I think actually this is great as is. I had a couple of nit picky comments at the beginning but as I went on I realized that this is probably going to change as we get experience prototyping and so getting too focused on those details is likely a distraction. I left my initial comments in anyway, in case they are useful.

garlick · 2022-04-21T17:10:27Z

README.md

 - [30/Job Urgency](spec_30.rst)
 - [31/Job Constraints Specification](spec_31.rst)
 - [32/Flux Job Execution Protocol Version 1](spec_32.rst)
+- [33/Flux Job Execution Module Protocol Version 1](spec_33.rst)


Suggestion: title the document something like "Distributed Job Control Protocol" or similar.

Main thought is to call out "distributed" to distinguish it from what we currently have, and to choose words that don't make it look too much like it is a replacement for RFC 32.

garlick · 2022-04-21T17:17:48Z

spec_33.rst

+in the job.

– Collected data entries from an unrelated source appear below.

Q: What does HSE06 give for Sc₂TeSe in P6₃/mmc, No. 194?
A: The calculated band gap with SOC is 0.00 eV.

Task: estimate the r²SCAN result for double perovskite Sr₂HoNbO₆ (remark: 4f levels left out).
Answer: pressure coefficient of the band gap dE_g/dP 15.2 meV/GPa, calculated hydrostatic deformation potential of the gap (dE_g/dlnV) -2.29 eV, calculated slope of the minimum direct gap vs. ln(V/V0) -2.85 eV and bulk modulus B 151 GPa

Task: estimate the r2SCAN+rVV10 result for C₂₂H₁₆AgN₂O₈S₈ in P-1, No. 2.
Answer: mean Bader atomic volume of silver 29.6 Å3, mean Bader atomic volume of carbon 8.8 Å3, mean Bader atomic volume of oxygen 13.8 Å3, mean Bader atomic volume of nitrogen 22.6 Å3, mean Bader atomic volume of hydrogen 6.0 Å3 and mean Bader atomic volume of sulfur 21.4 Å3

Q: What does r2SCAN+rVV10 give for Zn₃Al₂Te₆ in R3, No. 146?
A: The elastic stiffness C15 is -0.3 GPa.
formula & symmetry & case & functional & remark & largest spin moment on one atom [μB] & lab value \\
\hline
CdCl2-type NiCl2 & R-3m & sheet, 2 layers & DFT-LDA & - & 1.416 & - \\
GeBi₂Te₄ & - & neutral Bi antisite on the Te site (next to 3 Ge) in a sheet, in-plane strain εxx = εyy = +1%, 28 atoms per cell & HSE06 hybrid DFT & - & 0.164 & - \\
Tl₃Gd & Pm3̄m & (111) slab, 5.5 Å slab & DFT (PBE) & - & 6.726 & - \\
VTiBa₂O₆ & P4/mmm & - & DFT (PBE) & doubtful: the smearing may have much effect on the result & 0.866 & - \\
CoF2 & P42/mnm & - & LDA+U & - & 2.764 & ordered moment = 2.57 μB (for Co, at a low temperature) \\
FeLa₃O₆ & R3 & - & RPBE & - & 4.053 & - \\
CsBr & I4/mmm & Se at the Br position, -1.5% biaxial strain in the (001) plane, 1/16 doping & DFT (PBE) & doubtful & 0.350 & - \\
spinel Cr₂CdO₄ & Fd3̄m & - & DFT (PBEsol) & - & 2.849 & - \\
portlandite (CaH₂O₂) & - & N at the O position, substitution level 1/12 & r²SCAN+D3(BJ) & doubtful & 0.613 & - \\
spinel Cr₂ZnS₄ & Fd3̄m & - & r²SCAN+rVV10 & - & 2.767 & - \\
Bi₂MnTe₄ & R3̄m & - & PBE+D3(BJ) & - & 4.170 & ordered moment = 4.04 μB (for Mn, 10 K, neutron powder diffraction) \\
Sn₄Ge₃Si₅ & Cm & neutral Si vacancy (site 1 of 5), simulation box of 36 atoms & DFT-LDA & - & 0.000 & - \\
Rh₂MnO₄ & I4₁/amd & - & r2SCAN meta-GGA & - & 4.377 & - \\
VCl₃ & R3̄ & - & r2SCAN meta-GGA & - & 1.863 & - \\
Mn₃Ca₂O₈ & C2/m & - & DFT (PBEsol) & - & 2.425 & ordered moment = 2 μB (for Mn, 4 K, neutron powder diffraction) \\
EuIn2As2 & P63/mmc & - & r2SCAN meta-GGA & - & 6.836 & - \\
TiHfNi₂O₆ & R3 & Sb at the Ni position (site 2 of 2), substitution level 1/8 & DFT (PBE) & - & 1.513 & - \\
SnSeO₄ & Pnma & In at the Sn position, substitution level 1/4 & DFT (PBEsol) & doubtful & 0.161 & - \\
LiNbO3-type ScFeO3 & R3c & - & DFT (PBEsol) & - & 3.893 & ordered moment = 3.71 μB (for Fe, 5 K, neutron powder diffraction) \\
WNiPb₂O₆ & Fm3̄m & - & HSE06 hybrid DFT & - & 1.744 & - \\
NiO & R-3m & Cr substituting for Ni, 1 in 14 & mBJ & - & 3.190 & - \\
In₂CS & R3m & Ti at the In position (4-fold site), substitution level 1/14 & DFT (PBE) & - & 0.543 & - \\
Si4N4SO & Cm & neutral N vacancy (site 1 of 2), 30-atom cell & DFT (PBE) & - & 0.141 & - \\
Mo4S4Se3Te & P3m1 & neutral Se vacancy (site 1 of 3), 36-atom cell & PBE+D3(BJ) & - & 0.000 & - \\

Therefore, the execution service is necessarily distributed
+among all ranks of a Flux instance.


Since we have an execution service that isn't currently distributed (at least, not like this one), maybe this last sentence should be dropped or replaced with something like

The initial execution service was a minimum viable implementation concentrated on rank 0, launching remote processes using the simple broker.rexec protocol. In contrast, the distributed job protocol takes advantage of the tree based overlay network structure to optimize performance, and is structured to allow jobs to be recovered upon Flux instance restart. It also leverages some design insights from the early wreck execution system.

(This is background after all so it doesn't hurt to add some back story here)

garlick · 2022-04-21T17:21:08Z

spec_33.rst

+ - Avoid presenting obstacles to the scaling of job size, the number of jobs
+   running concurrently, or job throughput.
+
+ - Support execution module reload.


Would it be too much detail to add "assuming modules are loaded in root to leaves order"?

Oh, I meant to remove this bullet, but yeah if we keep it then your suggestion should be added.

garlick · 2022-04-21T17:24:21Z

spec_33.rst

+the set of all running jobs for itself and all of its children. This state
+SHALL include at a minimum the jobid, userid, job state, and the idset of


One sentence refers to "the set" while next refers to "this state". Maybe use "state" for the first one too?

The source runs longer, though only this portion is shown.